As for the connection to a LoRa gateway, you won’t have any issue, the LoRa part is completely inter-operable with all the others LoRa chips.
You would think so, GNSS is a term that describes the various ‘Global Navigation Satellite Systems’ in orbit such as GPS, GLONASS, Galileo, Beidou etc.
There are devices such as Mediateks that only receive the GPS satellites, but Ublox devices can receive GLONASS, Galileo, Beidou etc, so its more accurate to describe them as GNSS devices.
According to datasheet, the LR1110 cannot do the location calculation itself. It depends on back-end server:
The LR1110’s GNSS Geolocation System achieves low energy geolocation by offloading time- and compute-intensive operations to back-end system components.
The LR1110 features a fast and low-power GNSS scanner. The device captures a short portion of the signal broadcast by the GNSS satellites, and extracts the information required to calculate the device position - the pseudoranges. This information is aggregated into a NAV message which can be sent to a back-end system to compute the device position.
A low power GPS, does the location calculation very quickly, I would suggest the amount of power it uses to do the actual calculation is very low.
Sending the data somewhere else to do the calculation via LoRa you would think takes more power not less.
I can see that it might be useful in some applications to have the ‘pseudoranges’ on a central server somewhere, but the device not having the capability to do its own location calculation, like a standard GPS, seems to be a bit odd.
Unless you use Kolmostar’s magical jedi-200 module: https://www.kolmostar.com/products-low-power-jedi-200
Which, amazingly, claims to be able to send the ephemeris data in 50 bytes only every 12 hours!
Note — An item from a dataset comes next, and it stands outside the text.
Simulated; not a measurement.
{"formula": "Sc3IrC4", "space_group": "Immm", "property": "surface energy and work function", "of": {"face": "(1 0 0)", "termination": "Sc3IrC4, with Sc3IrC4 at 1.72 Å beneath it as cut"}, "method": {"name": "r²SCAN on a slab", "program": "dft", "known_error": "In our r²SCAN tests, work functions were 0.2 eV too low on average and up to 0.7 (37 faces of 16 crystals), and five elements' mean surface energies within 21% of measurement; compounds' are untested."}, "notes": ["The surface stress is rough: in our test on one face of a metal, it went from 0.8 to 1.9 N/m with the mesh and the thickness.", "The slab is bare and stoichiometric. A learned potential (PET-OMat) chose its cut and starting positions, from which r²SCAN relaxed it. A reconstruction may have been missed, and no other thickness was tried.", "The values leave out spin–orbit coupling.", "The remaining notes are on the crystal's structure and ground state.", "A measured crystal that otherwise matches it is reported with a distortion to a lower symmetry, which the calculated one lacks."], "structure": {"cell": {"a": 3.447, "b": 4.432, "c": 12.187}, "sites": [["Sc", "2a", 0, 0, 0], ["Sc", "4j", 0.5, 0, 0.3094], ["Ir", "2c", 0.5, 0.5, 0], ["C", "8l", 0, 0.3364, 0.3722]], "relaxed_in": "r²SCAN", "starting_structure": "a calculated one from the Materials Project", "slab": {"atoms": 48, "thickness_A": 10.3, "surface_cell": {"a": 4.43, "b": 12.19, "gamma": 90.0}}}, "values": {"surface_energy_J_per_m2": 2.26, "work_function_eV": 3.84, "tensile_surface_stress_averaged_over_directions_N_per_m": 0.6, "outer_atoms_move_out_from_slab_middle_A": {"Sc": -0.04, "Ir": -0.16, "C": -0.15}}, "ground_state": {"method": "r²SCAN", "program": "dft", "energy_above_hull_meV_per_atom": 0, "magnetic_order": "none"}, "notes_on_the_results": {"notes": ["The cut breaks 29.6 Sc–C (2.40 to 2.43 Å), 18.5 Sc–Sc (3.16 to 3.45 Å) and 14.8 Sc–Ir (2.81 to 2.89 Å) bonds per nm², for the two new faces together."]}, "run_times": {"this_property": ["The learned potential PET-OMat, first guess at the structure, which DFT may not use (8 atoms): 12 s on 4 vCPUs (AMD EPYC).", "The learned potential PET-OMat, screening and relaxations of candidate slabs, 3 runs (at most 112 atoms): from 36 s (1 face) to 3.9 min (15 faces) on 16 vCPUs, summing to 5.3 min.", "r²SCAN relaxation in a fixed cell, 3 runs (cell with vacuum): from 20 s (24 atoms, 99 k-points, 5 steps) to 49 s (40 atoms, 42 k-points, 6 steps) on 16 vCPUs (AMD EPYC), summing to 1.7 min.", "r²SCAN single point, 6 runs: from 25 s (8 atoms, 2,288 k-points) to 50 s (40 atoms, 90 k-points, cell with vacuum) on 16 vCPUs (AMD EPYC), summing to 3.9 min.", "Together these used 2.9 vCPU-hours.", "These runs were for 3 cuts of its faces together."]}}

Needless to say I have not been able to get my hands on a module. I wonder if their algorithm has been licensed elsewhere.
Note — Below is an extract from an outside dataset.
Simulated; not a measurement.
{"formula": "SmAsS", "space_group": "Pnma", "property": "electric field gradients and quadrupole couplings", "method": {"name": "r²SCAN", "program": "our DFT code", "known_error": "In our tests on 74 crystals, 83 quadrupole couplings of various elements lay typically 10% from the measured ones, and within 25% four times in five, though small ones can be far off."}, "notes": ["The gradients are for atoms at rest. Vzz is the tensor's principal value of largest size. A coupling is the size of eQVzz/h, for the isotope's tabulated quadrupole moment Q (Stone, IAEA, INDC(NDS)-0833, 2021).", "In our tests on five metals of lanthanides with 4f in the core, each relaxed in both codes, our DFT code's and VASP's gradients at atoms other than the lanthanide and Pt differed by up to a quarter, and small ones and their asymmetries by more.", "Any hyperfine field from the 4f moments of Sm is left out.", "The remaining notes are on the crystal's structure and ground state.", "Sm is calculated as trivalent, with its 4f electrons held in the core, so their moment and levels are left out. Its PAW file is pslibrary's, regenerated with an added f projector that was set by agreement with VASP.", "Sm's empty 4f level may really lie below the conduction band, and narrow the gap."], "caution": "The crystal's structure or ground state is in some doubt; see the notes after the results.", "structure": {"cell": {"a": 17.316, "b": 3.872, "c": 3.919}, "sites": [["Sm", "4c", 0.1454, 0.25, 0.2666], ["As", "4c", 0.0016, 0.25, 0.7886], ["S", "4c", 0.3132, 0.25, 0.2641]], "relaxed_in": "r²SCAN", "starting_structure": "a measured one from the Crystallography Open Database"}, "values": {"sites": {"Sm": {"Vzz_1e21_V_per_m2": null}, "As": {"Vzz_1e21_V_per_m2": -30.8, "asymmetry": 0.21, "Vzz_axis": "along a", "isotope": "75As", "quadrupole_coupling_size_MHz": 231, "highest_NQR_line_MHz": 117}, "S": {"Vzz_1e21_V_per_m2": -2.51, "asymmetry": 0.19, "isotope": "33S", "quadrupole_coupling_size_MHz": 4.21, "highest_NQR_line_MHz": 2.12}}}, "ground_state": {"method": "r²SCAN", "program": "our DFT code", "energy_above_hull_meV_per_atom": 0, "magnetic_order_without_4f_moments": "none"}, "notes_on_the_results": {"notes": ["In 10²¹ V/m², Vzz comes out as +3.87 (asymmetry 0.39) at Sm. That isn't given as a value, since the 4f electrons are frozen as a round shell, which leaves out their own gradient.", "By Löwdin's projections, As's p orbital along the axis of Vzz holds 1.46 electrons, and the two across it 1.00 each on average. These counts move charge from anions to cations, so they compare only between sites with like neighbours, and to about 0.03 electron. In our tests such counts followed large changes of a gradient, but not always those of about 10%.", "The remaining notes are on the crystal's structure and ground state.", "The ground state's bands, in r²SCAN, touch or overlap only slightly, and that functional can close a real gap."]}, "run_times": {"this_property": ["Our DFT code, r²SCAN single point with electric field gradients (12 atoms, 160 k-points): 26 s on 4 vCPUs (AMD EPYC).", "Our DFT code, r²SCAN single point (12 atoms, 160 k-points): 40 s on 4 vCPUs (AMD EPYC).", "Together these used 4.4 vCPU-minutes."]}}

I spoke with Semtech recently and was told you would have to implement your own GPS solver on a connected microcontroller if you wanted to operate in this way, since the LR1110 offloads this processing to reduce power consumption.
To the second question, yes, the LR1110 includes everything you need for multi-region LoRaWAN communication.
If you’re interested in testing it I’m going to be putting together some modules as soon as the part is available for sampling! I also wrote up a few posts that explain just how the device operates in terms of positioning.
There is a very technical video from Nicolas Sornin about th LR1110, for The things Network virtual conference: he addressed the question on why the chip is limited to pseudo-range (mainly the chip would need a lot more up-to-date information to be able to do the processing) : https://youtu.be/AQ1tSzmhDrg
He talks about the GNSS part around 25min, but the whole video is very interesting
Did anyone ever try to implement their own GPS solver on a connected microcontroller? I’m wondering what the footprint of the solver is and if maybe a Cortex M4 is able to accomplish this job.